This was extremely fast – even on this aging G3 – and it rendered pages perfectly. Pages loaded very quickly, even those that I hadn’t been to before.
iCab 4 requires Mac OS X 10.3.9 or later.
I have never been a fan of Shiira, even on higher spec’d systems. It is very unstable, and while it has gotten better with each new revision, it still has a long way to go.
The app took a few more bounces on the Dock to load than most other browsers, but once open, pages loaded quite quickly and were rendered properly.
Shiira 1.2.2 requires Mac OS X 10.3.9 or later; 2.2 requires 10.4 or later.
Demeter 1.5 Beta 2
I was pointed to the Demeter browser by a fellow G3 enthusiast and was looking forward to trying it. It is supposed to be a “slimline Shiira”, and Shiira in turn is a revamped Safari. Is fast speed on old machines was touted as one of its best features.
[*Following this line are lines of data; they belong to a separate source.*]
Calculated properties

wurtzite indium antimonide, free carriers (electrons); HSE06+SOC; absolute Seebeck coefficient S(T = 900 K) at doping level N = 1e+18 cm⁻³ -130 uV/K; absolute Seebeck coefficient S(T = 900 K) at doping level N = 1e+19 cm⁻³ -124 uV/K
SrGa4O7 (Pmn2_1), free carriers (electrons); r2SCAN+SOC; absolute Seebeck coefficient S(T = 900 K) at doping level N = 1e+18 cm⁻³ -506 uV/K; absolute Seebeck coefficient S(T = 900 K) at doping level N = 1e+19 cm⁻³ -310 uV/K; absolute Seebeck coefficient S(T = 900 K) at doping level N = 1e+20 cm⁻³ -135 uV/K
Sr4RhNbO8 (Cmmm), free carriers (electrons); HSE06+SOC; absolute Seebeck coefficient S(T = 900 K) at doping level N = 1e+18 cm⁻³ -604 uV/K; absolute Seebeck coefficient S(T = 900 K) at doping level N = 1e+19 cm⁻³ -406 uV/K; absolute Seebeck coefficient S(T = 900 K) at doping level N = 1e+20 cm⁻³ -211 uV/K; absolute Seebeck coefficient S(T = 900 K) at doping level N = 1e+21 cm⁻³ -77 uV/K
kesterite-type CZTS, valence-band holes; HSE06+SOC; absolute Seebeck coefficient S(T = 900 K) at doping level N = 1e+18 cm⁻³ 736 uV/K; absolute Seebeck coefficient S(T = 900 K) at doping level N = 1e+19 cm⁻³ 540 uV/K; absolute Seebeck coefficient S(T = 900 K) at doping level N = 1e+20 cm⁻³ 343 uV/K; absolute Seebeck coefficient S(T = 900 K) at doping level N = 1e+21 cm⁻³ 160 uV/K
CaIn2F8 (C2/m), holes; r2SCAN+SOC (remark: The holes are so heavy that they may hop rather than move in bands, which the calculation assumes); absolute Seebeck coefficient S(T = 900 K) at doping level N = 1e+18 cm⁻³ 919 uV/K; absolute Seebeck coefficient S(T = 900 K) at doping level N = 1e+19 cm⁻³ 721 uV/K; absolute Seebeck coefficient S(T = 900 K) at doping level N = 1e+20 cm⁻³ 522 uV/K; absolute Seebeck coefficient S(T = 900 K) at doping level N = 1e+21 cm⁻³ 324 uV/K
ScAl3N4 (Cm), free carriers (electrons); r2SCAN+SOC; absolute Seebeck coefficient S(T = 900 K) at doping level N = 1e+18 cm⁻³ -681 uV/K; absolute Seebeck coefficient S(T = 900 K) at doping level N = 1e+19 cm⁻³ -486 uV/K; absolute Seebeck coefficient S(T = 900 K) at doping level N = 1e+20 cm⁻³ -306 uV/K; absolute Seebeck coefficient S(T = 900 K) at doping level N = 1e+21 cm⁻³ -164 uV/K
NaMgF3 (Pnma), electrons; r2SCAN+SOC; absolute Seebeck coefficient S(T = 900 K) at doping level N = 1e+18 cm⁻³ -559 uV/K; absolute Seebeck coefficient S(T = 900 K) at doping level N = 1e+19 cm⁻³ -362 uV/K; absolute Seebeck coefficient S(T = 900 K) at doping level N = 1e+20 cm⁻³ -176 uV/K
MgAl2Si6O16 (P1), electrons; r2SCAN+SOC; absolute Seebeck coefficient S(T = 900 K) at doping level N = 1e+18 cm⁻³ -556 uV/K; absolute Seebeck coefficient S(T = 900 K) at doping level N = 1e+19 cm⁻³ -359 uV/K; absolute Seebeck coefficient S(T = 900 K) at doping level N = 1e+20 cm⁻³ -173 uV/K
Ba3CrN3 (P6_3/m), free carriers (electrons); HSE06+SOC; absolute Seebeck coefficient S(T = 900 K) at doping level N = 1e+18 cm⁻³ -21 uV/K; absolute Seebeck coefficient S(T = 900 K) at doping level N = 1e+19 cm⁻³ -21 uV/K; absolute Seebeck coefficient S(T = 900 K) at doping level N = 1e+20 cm⁻³ -22 uV/K; absolute Seebeck coefficient S(T = 900 K) at doping level N = 1e+21 cm⁻³ -4 uV/K
alpha-strontium uranate, free carriers (electrons); r2SCAN+SOC (remark: The electrons are so heavy that they may hop rather than move in bands, which the calculation assumes); absolute Seebeck coefficient S(T = 900 K) at doping level N = 1e+18 cm⁻³ -874 uV/K; absolute Seebeck coefficient S(T = 900 K) at doping level N = 1e+19 cm⁻³ -675 uV/K; absolute Seebeck coefficient S(T = 900 K) at doping level N = 1e+20 cm⁻³ -476 uV/K; absolute Seebeck coefficient S(T = 900 K) at doping level N = 1e+21 cm⁻³ -276 uV/K
CaRh2Ge2 (I4/mmm), free carriers (electrons); HSE06+SOC; absolute Seebeck coefficient S(T = 900 K) at doping level N = 1e+18 cm⁻³ 1 uV/K; absolute Seebeck coefficient S(T = 900 K) at doping level N = 1e+19 cm⁻³ 1 uV/K; absolute Seebeck coefficient S(T = 900 K) at doping level N = 1e+20 cm⁻³ 1 uV/K; absolute Seebeck coefficient S(T = 900 K) at doping level N = 1e+21 cm⁻³ 2 uV/K
Ba2Mg2P3 (C2/m), valence-band holes; HSE06+SOC; absolute Seebeck coefficient S(T = 900 K) at doping level N = 1e+18 cm⁻³ 322 uV/K; absolute Seebeck coefficient S(T = 900 K) at doping level N = 1e+19 cm⁻³ 427 uV/K; absolute Seebeck coefficient S(T = 900 K) at doping level N = 1e+20 cm⁻³ 235 uV/K; absolute Seebeck coefficient S(T = 900 K) at doping level N = 1e+21 cm⁻³ 46 uV/K
BiCdS2Br (C2/m), holes; r2SCAN+SOC; absolute Seebeck coefficient S(T = 900 K) at doping level N = 1e+18 cm⁻³ 774 uV/K; absolute Seebeck coefficient S(T = 900 K) at doping level N = 1e+19 cm⁻³ 576 uV/K; absolute Seebeck coefficient S(T = 900 K) at doping level N = 1e+20 cm⁻³ 379 uV/K; absolute Seebeck coefficient S(T = 900 K) at doping level N = 1e+21 cm⁻³ 191 uV/K
SrV2O6 (strontium metavanadate) (Pnma), valence-band holes; HSE06+SOC (remark: The holes are so heavy that they may hop rather than move in bands, which the calculation assumes); absolute Seebeck coefficient S(T = 900 K) at doping level N = 1e+18 cm⁻³ 891 uV/K; absolute Seebeck coefficient S(T = 900 K) at doping level N = 1e+19 cm⁻³ 692 uV/K; absolute Seebeck coefficient S(T = 900 K) at doping level N = 1e+20 cm⁻³ 494 uV/K; absolute Seebeck coefficient S(T = 900 K) at doping level N = 1e+21 cm⁻³ 297 uV/K
MgZrN2 (R-3m), free carriers (electrons); r2SCAN+SOC; absolute Seebeck coefficient S(T = 900 K) at doping level N = 1e+18 cm⁻³ -639 uV/K; absolute Seebeck coefficient S(T = 900 K) at doping level N = 1e+19 cm⁻³ -442 uV/K; absolute Seebeck coefficient S(T = 900 K) at doping level N = 1e+20 cm⁻³ -249 uV/K; absolute Seebeck coefficient S(T = 900 K) at doping level N = 1e+21 cm⁻³ -92 uV/K
K2LiBO3 (C2), electrons; HSE06+SOC; absolute Seebeck coefficient S(T = 900 K) at doping level N = 1e+18 cm⁻³ -556 uV/K; absolute Seebeck coefficient S(T = 900 K) at doping level N = 1e+19 cm⁻³ -359 uV/K; absolute Seebeck coefficient S(T = 900 K) at doping level N = 1e+20 cm⁻³ -174 uV/K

Unfortunately I couldn’t get the browser to work. The app opened fine and was very quick, but halfway through rendering pages, it kept quitting.
Demeter 1.0.8 (stable) and 1.5 (beta) require Mac OS X 10.4 or later.
Radon started off as a good browser, it was quite fast and rendered pages properly. However version 1.0 is the last version being developed for Tiger. Newer versions are Leopard-only, which considering you need a beast of a machine to run Leopard, you wouldn’t be too worried about a lightweight browser.
Radon 1.0 requires Mac OS X 10.4 or later.
Sunrise was another browser pointed out by fellow user of older Macs, and I was very impressed with it. I had never heard of it before this test, and I was very surprised by it. The app loaded blindingly quick (within 2 Dock bounces), and the pages loaded extremely fast.
There was one annoyance: When you type a web address in the address bar, it searches Google for it instead of taking you directly there.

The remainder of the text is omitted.